OxBlog

Monday, August 23, 2004

# Posted 10:13 PM by Ariel David Adesnik  

HEY GRANDMA, DID YOU READ MY BLOG? Yesterday, I drove up to Haverstraw, NY to visit my grandmother. She is headed for her 90th birthday next spring and is, by her own admission, "getting younger every day." However, her memory isn't the best and she has a very hard time understanding anything new.

At one point, my grandmother (or 'Savta' in Hebrew), asked what kind of job I would get after graduation. I told her that I would work for the government. To my surprise, she was deeply impressed.

"Oooooh. The guuuuverment," she said. Most people I talk to consider my choice of profession somewhat dubious. These days, even liberals don't like the government. But I think my grandmother comes from that old European tradition that thinks of being in the civil service as being part of a secular priesthood. And far be it from me to disabuse her of that notion.

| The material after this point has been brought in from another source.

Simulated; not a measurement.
{"formula": "CdIn2GeAs4", "space_group": "I-42m", "property": "surface energy and band edges", "of": {"face": "(0 0 1)", "termination": "half a plane of In, with 2 As at 1.53 Å beneath it as cut"}, "method": {"name": "r²SCAN+rVV10 on a slab, with HSE06 for the band edges that are marked so", "program": "dft", "known_error": "In our tests on ten faces, ionisation energies were on average 0.4 eV off in HSE06 and 0.8 in r²SCAN, and up to 1.1 and 1.7 too low (MgO), and seven faces' affinities 0.3 and 0.4 eV off on average, and up to 0.9 and 1.2; the surface energy is untested."}, "notes": ["The cut leaves half of one plane on each side, and a face that ends in a whole plane can have very different values.", "The cut breaks 11.0 In–As (2.63 Å) bonds per nm², for the two new faces together.", "The slab is bare and stoichiometric. A learned potential (PET-OMat) chose its cut and starting positions, from which r²SCAN+rVV10 relaxed it, with its middle held. A reconstruction may have been missed."], "caution": "Some of these results are doubtful; see the notes after them.", "values": {"surface_energy_J_per_m2": 0.87, "ionisation_energy_eV": 4.63, "electron_affinity_eV": 4.49, "ionisation_energy_hse06_eV": 4.75, "electron_affinity_hse06_eV": 4.28, "gap_at_face_eV": 0.14, "tensile_surface_stress_averaged_over_directions_N_per_m": 0.6, "outer_atoms_move_out_from_slab_middle_A": {"In": -1.21}}, "structure": {"cell": {"a": 6.024, "c": 11.69}, "sites": [["Cd", "2a", 0, 0, 0], ["In", "4d", 0, 0.5, 0.25], ["Ge", "2b", 0, 0, 0.5], ["As", "8i", 0.235, 0.235, 0.3811]], "relaxed_in": "r²SCAN+rVV10", "starting_structure": "a calculated one from the Alexandria database", "slab": {"atoms": 32, "thickness_A": 23.4, "surface_cell": {"a": 6.02, "b": 6.02, "gamma": 90.0}}}, "ground_state": {"method": "r²SCAN+rVV10", "program": "dft", "energy_above_hull_meV_per_atom": 6, "magnetic_order": "none"}, "notes_on_the_results": {"notes": ["Relaxing moves In atoms by up to 1.2 Å, so the values are of a face that has rearranged, and may no longer end as it was cut.", "Another cut of this face, which the learned potential puts about as low or lower, wasn't calculated to the end or failed a check.", "The remaining notes are on the crystal's structure and ground state.", "In r²SCAN+rVV10, a gap as narrow as this crystal's is often half the real one, or less."]}, "run_times": {"this_property": ["The learned potential PET-OMat, first guess at the structure, which DFT may not use (8 atoms): 8 s on 4 vCPUs (AMD EPYC).", "The learned potential PET-OMat, screening and relaxations of candidate slabs, 3 runs (at most 128 atoms): from 69 s (1 face) to 5.8 min (13 faces) on 16 vCPUs, summing to 8.2 min.", "r²SCAN+rVV10 single point, 16 runs: from 20 s (16 atoms, 96 k-points) to 4.5 min (32 atoms, 72 k-points, cell with vacuum) on 16 vCPUs (Intel Xeon), summing to 24 min.", "r²SCAN+rVV10 single point, 5 runs: from 23 s (24 atoms, 9 k-points, cell with vacuum) to 68 s (16 atoms, 105 k-points) on 4 vCPUs (Intel Xeon), summing to 3.2 min.", "r²SCAN+rVV10 single point (8 atoms, 128 k-points): 10 s on 4 vCPUs (AMD EPYC).", "r²SCAN+rVV10 single point (24 atoms, 16 k-points, cell with vacuum): 23 s on 16 vCPUs (AMD EPYC).", "r²SCAN+rVV10 relaxation in a fixed cell (24 atoms, 16 k-points, cell with vacuum, 5 steps): 3.3 min on 4 vCPUs (Intel Xeon Platinum 8375C).", "r²SCAN+rVV10 relaxation in a fixed cell, 5 runs (cell with vacuum): from 57 s (32 atoms, 16 k-points, 2 steps) to 2.9 min (48 atoms, 8 k-points, 6 steps) on 16 vCPUs (Intel Xeon), summing to 9.1 min.", "r²SCAN+rVV10 single point with band energies, 3 runs (cell with vacuum): from 36 s (32 atoms, 25 k-points, bands at 16 k-points) to 5.0 min (64 atoms, 15 k-points, bands at 14 k-points) on 16 vCPUs (Intel Xeon), summing to 7.4 min.", "r²SCAN+rVV10 single point with band energies, 2 runs (8 atoms, bands at 1 k-point): 11 s (75 k-points) and 13 s (5×5×5 k-mesh) on 4 vCPUs (Intel Xeon).", "HSE06 single point (8 atoms, 75 k-points): 18 s on 16 vCPUs (AMD EPYC).", "HSE06 single point with band energies (8 atoms, 75 k-points, bands at 3 k-points): 41 s on 16 vCPUs (Intel Xeon).", "HSE06 single point, 3 runs (cell with vacuum): from 96 s (24 atoms, 9 k-points) to 11 min (48 atoms, 6 k-points) on 16 vCPUs (Intel Xeon), summing to 15 min.", "Together these used 18 vCPU-hours.", "These runs were for 5 cuts of its faces together."]}}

While on this line of conversation, my father (who had ridden shotgun) tried to explain that I would be covering the Republican convention. He then got really ambitious and tried to explain that I edited a website that had been given a press credential.

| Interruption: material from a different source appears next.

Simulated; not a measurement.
{"formula": "InGeSe", "space_group": "R-3m", "property": "point defect", "of": {"defect": "I on Se's site"}, "method": {"name": "r²SCAN+rVV10 supercell at one k-point, searched from several starting structures in PBEsol, corrected for its size, and set against HSE06's band edges", "program": "VASP 6.6.1, with our DFT code for the band edges and the permittivity, and pydefect 0.10.1 for the correction", "known_error": "Twenty donors' levels were 0.15 eV from measured ones on average, but the seven deeper than 0.1 eV were 0.4 off and the worst 1.4; formation energies were 0.5 eV off for Schottky and Frenkel pairs, nearly all in halides, and a like calculation of neutral oxygen vacancies was 0.8 eV off."}, "notes": ["Charges from +1 to −1 were calculated, in a supercell of 48 atoms whose images lie 10.6 Å apart. There, at one mean-value k-point, away from Γ, VASP relaxed twelve defect structures with PBEsol, and then, with r²SCAN+rVV10, the best at each charge that the defect held. A relaxation stops, often at its first step in the second functional, once it is predicted to gain under 4 meV more in the first or 8 meV in the second, and that gain is counted. One that runs out of steps may have up to 50 meV left. The size correction (after Kumagai and Oba) uses a static permittivity of 8.6 to 12.0 by axis, from our DFT code's perturbation theory with r²SCAN. That functional gives this crystal a direct gap of only 0.43 eV, so the permittivity is a rough one, from a coarse k-mesh that avoids the points of high symmetry.", "I₂ is taken as no richer than at 1000 K and 1 bar, and all else is at 0 K.", "Only the nearest neighbours are listed, so longer bonds may be left out."], "caution": "The crystal's structure or ground state is in some doubt; see the notes after the results.", "structure": {"cell": {"a": 4.016, "c": 35.146}, "sites": [["In", "6c", 0, 0, 0.2529], ["Ge", "6c", 0, 0, 0.1784], ["Se", "6c", 0, 0, 0.3779]], "relaxed_in": "r²SCAN+rVV10", "starting_structure": "a calculated one from the Alexandria database"}, "values": {"host_band_gap_eV": 0.75, "stable_charges": [1, 0], "transition_levels": [{"charges": "+1/0", "above_valence_band_eV": 0.74, "below_conduction_band_eV": 0.01, "kind": "shallow donor"}], "formation_energy_with_fermi_level_at_valence_band_top_eV": {"+1": 0.35, "0": 1.09, "-1": 2.5}, "formation_energy_with_fermi_level_in_mid_gap_eV": 0.73, "growth_for_these_energies": {"favours_the_defect": "most", "chemical_potentials_from_elements_at_0_K_eV": {"I": -1.06, "Se": -1.31}, "in_equilibrium_with": ["the phases into which the crystal would decompose, in its place", "I₂ gas at 1000 K and 1 bar", "elemental In", "solid InSe from the Materials Project"]}}, "ground_state": {"method": "r²SCAN+rVV10", "program": "our DFT code", "energy_above_hull_meV_per_atom": 6, "magnetic_order": "none"}, "notes_on_the_results": {"notes": ["Aligned by the mean electrostatic potential, HSE06's valence-band top lies 0.15 eV below r²SCAN+rVV10's, and its conduction-band bottom 0.19 eV above r²SCAN+rVV10's, whose gap is 0.41 eV with the supercell's settings. Unless it is said below, a deep level stays put while those edges move, so its depth changes by that edge's shift.", "The level (+1/0) is shallow: no deeper state of its electron was found by a search that began in PBEsol, and a hydrogen-like model with a calculated band mass of 0.086 free-electron masses binds it by roughly 0.01 eV. No negative state was found to be stable in the gap (though the crossing (+1/−1) lies only 0.33 eV inside the conduction band).", "At a charge of +1, it has 3 In at 2.94 Å, where Se had 3 In at 2.64 Å.", "At a charge of −1 it or the atoms near it can rearrange, but the best such structure that was found misses being stable by 0.66 eV where it comes nearest: it has 2 In at 2.89 Å, where Se had 3 In at 2.64 Å (of which 1 In is now 3.57 Å away), and one In atom has moved 1.1 Å away from the defect's site.", "These energies put the crystal 6 meV per atom above its competing phases of other formulas, which is within the functional's error, so it is taken as level with them, which narrows the chemical potentials' range or fixes them.", "The remaining notes are on the crystal's structure and ground state.", "In r²SCAN+rVV10, a gap as narrow as this crystal's is often half the real one, or less."]}, "run_times": {"this_property": ["Our DFT code, r²SCAN single point, 2 runs (6 atoms): 4 s (100 k-points) and 13 s (338 k-points) on 4 vCPUs.", "Our DFT code, r²SCAN single point with band energies, 3 runs (6 atoms): from 6 s (98 k-points, bands at 4 k-points) to 8 s (169 k-points, bands at 88 k-points) on 4 vCPUs, summing to 21 s.", "Our DFT code, HSE06 single point (6 atoms, 98 k-points): 21 s on 16 vCPUs (AMD EPYC).", "Our DFT code, r²SCAN DFPT permittivity and Born charges with their ground state (6 atoms, 64 k-points): 5.1 min on 4 vCPUs (AMD EPYC).", "Our DFT code, r²SCAN DFPT Γ-point phonons with their ground state (6 atoms, 64 k-points): 9.5 min on 4 vCPUs (AMD EPYC).", "pydefect, finite-size charge corrections, 12 runs: 2 to 4 s each on 4 vCPUs (Intel Xeon), summing to 27 s.", "Its runs, timed or not, include those on the perfect crystal, and any on an element, but not those behind its hull of competing phases."]}}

Unfortunately, my father had to give up after a brief effort to explain what the internet was. 'Computer' is a concept my Savta can deal with, but I'm pretty sure she has no idea what computers do. Instead, my father said I was sort of a journalist.

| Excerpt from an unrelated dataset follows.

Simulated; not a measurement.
{"formula": "Tl2Ni3PtSe6", "space_group": "P-3m1", "property": "refractive index and optical absorption", "method": {"name": "r²SCAN by independent particles, moved to HSE06's gap, without excitons, local fields, phonons or spin–orbit coupling", "program": "dft"}, "notes": ["The onsets share the error of HSE06's gap. In our tests on eight compounds of Cr, Fe, Co or Ni without moments, HSE06's gap was always wider than the measured one, by 0.5 to 2.3 eV, about as much as it lay above plain r²SCAN's.", "Coordinates of k are in the reciprocal axes of the conventional cell."], "caution": "Some of these results are doubtful; see the notes after them.", "structure": {"cell": {"a": 7.205, "c": 5.998}, "sites": [["Tl", "2d", "1/3", "2/3", 0.3372], ["Ni", "3e", 0.5, 0, 0], ["Pt", "1a", 0, 0, 0], ["Se", "6i", 0.1767, 0.8233, 0.8019]], "relaxed_in": "r²SCAN", "starting_structure": "a calculated one from the Open Quantum Materials Database"}, "values": {"refractive_index_at_long_wavelengths": 3.85, "electronic_permittivity": 14.9, "refractive_index_at_589_nm": 4.84, "refractive_index_at_589_nm_by_polarisation": {"across c": 5.07, "along c": 4.38}, "birefringence_at_long_wavelengths": 0.415, "birefringence_at_589_nm": 0.695, "abbe_number": null, "onset_of_direct_absorption_at_1_per_μm_eV": 1.46, "onset_above_band_gap_eV": 0.53, "onset_of_direct_absorption_at_10_per_μm_eV": 1.58, "direct_absorption_at_589_nm_per_μm": 37, "efficiency_of_an_ideal_solar_cell_0.5_μm_thick_by_direct_absorption_percent": 18.5}, "ground_state": {"method": "r²SCAN", "program": "dft", "energy_above_hull_meV_per_atom": 11, "magnetic_order": "none"}, "notes_on_the_results": {"notes": ["The shift to HSE06's gap, of 0.75 eV, is probably set by d or f levels. It would then be false for the other transitions, and this spectrum far from the real one.", "Every transition is moved up by 0.75 eV, which makes the least direct gap 1.34 eV, as in HSE06. The band gap in HSE06 is 0.94 eV, and without phonons nothing is absorbed between the two.", "The transition across r²SCAN's least direct gap, at a point near k = (0.35, 0.27, 0.5), is forbidden or nearly so: its Kane energy 2|p|²/m is under 0.01 eV. The first transition at that point whose mean Kane energy is 1 eV or more lies 1.29 eV higher.", "Up to 8 eV, the mean ε₂, smoothed by 0.1 eV, has a peak of 25 at 2.4 eV.", "Light of 589 nm lies above the direct gap, so the index there is the real part of a complex one, which we haven't tested and which can change fast with the wavelength. The mean index doesn't rise from 656 nm to 486, where it is 5.29 and 3.32, so it has no Abbe number.", "Sunlight (AM1.5G) offers 51.5 mA/cm² above the band gap of 0.94 eV, of which a film 500 nm thick on a mirror, with no reflection at its front, absorbs 31.5 by direct transitions. With only the radiative loss of a perfect absorber with that gap, a film's efficiency would be 18.5%. With so indirect a gap a real film also absorbs with a phonon's help, as silicon does, and could be far more efficient. That is as uncertain as the absorption near the edge.", "The shift exceeds the gap that it corrects, so the strength of the absorption near the edge is uncertain. Local fields would lower the index and the absorption most for light polarised perpendicular to its layers. In our tests on four layered semiconductors, that index less the one within the layers was 0.2 to 0.6 too high, so a large birefringence may be half the real one, and a small one many times too small or of the wrong sign. If p, d or f levels of Tl and Pt form a band edge, spin–orbit coupling mixes them, which can brighten a weak or forbidden transition, though not one that parity forbids.", "Spin–orbit coupling, which is left out, narrows the band gap by 0.07 eV, but hardly changes the least direct one.", "The remaining notes are on the crystal's structure and ground state.", "Without spin–orbit coupling, a narrow gap in r²SCAN of a compound of Sb, Te, Hg or Tl can be too wide as well as too narrow."], "on_the_method": {"known_error": "In our test on pyrite, in which so large a shift was set by d levels, this method put the edge of absorption over 1 eV too high."}}, "run_times": {"this_property": ["HSE06 single point with band energies (12 atoms, 80 k-points, bands at 7 k-points): 93 s on 16 vCPUs (Intel Xeon).", "HSE06 single point (12 atoms, 80 k-points): 66 s on 16 vCPUs (Intel Xeon).", "r²SCAN single point with independent-particle optics (12 atoms, 150 k-points, 168 bands, k·p interpolation between the k-points): 2.3 min on 4 vCPUs (Intel Xeon).", "r²SCAN single point with independent-particle optics (12 atoms, 150 k-points, 1 k-point for the optics, 38 empty bands): 52 s on 4 vCPUs (Intel Xeon).", "Together these used 55 vCPU-minutes."]}}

Now why does any of this matter? Because just after this failed discussion of blogging, my Savta eagerly grabbed my cellphone when I told her that my younger brother was on the line. Standing all of 4'8" and sitting in a chair at least three sizes too large, she began to chatter away like a New York cab driver.

You might say that cellphones aren't that hard to understand because they're so much like regular phones. In contrast, there's nothing like the internet. And it'strue. But compulsive cellphone talkers are an icon of the information age.

So for one brief moment, a little old woman from Vilna who still has a thick Yiddish accent despite being in this country for almost 60 years gave off the impression of being part and parcel of our brave new world. I couldn't help but smile.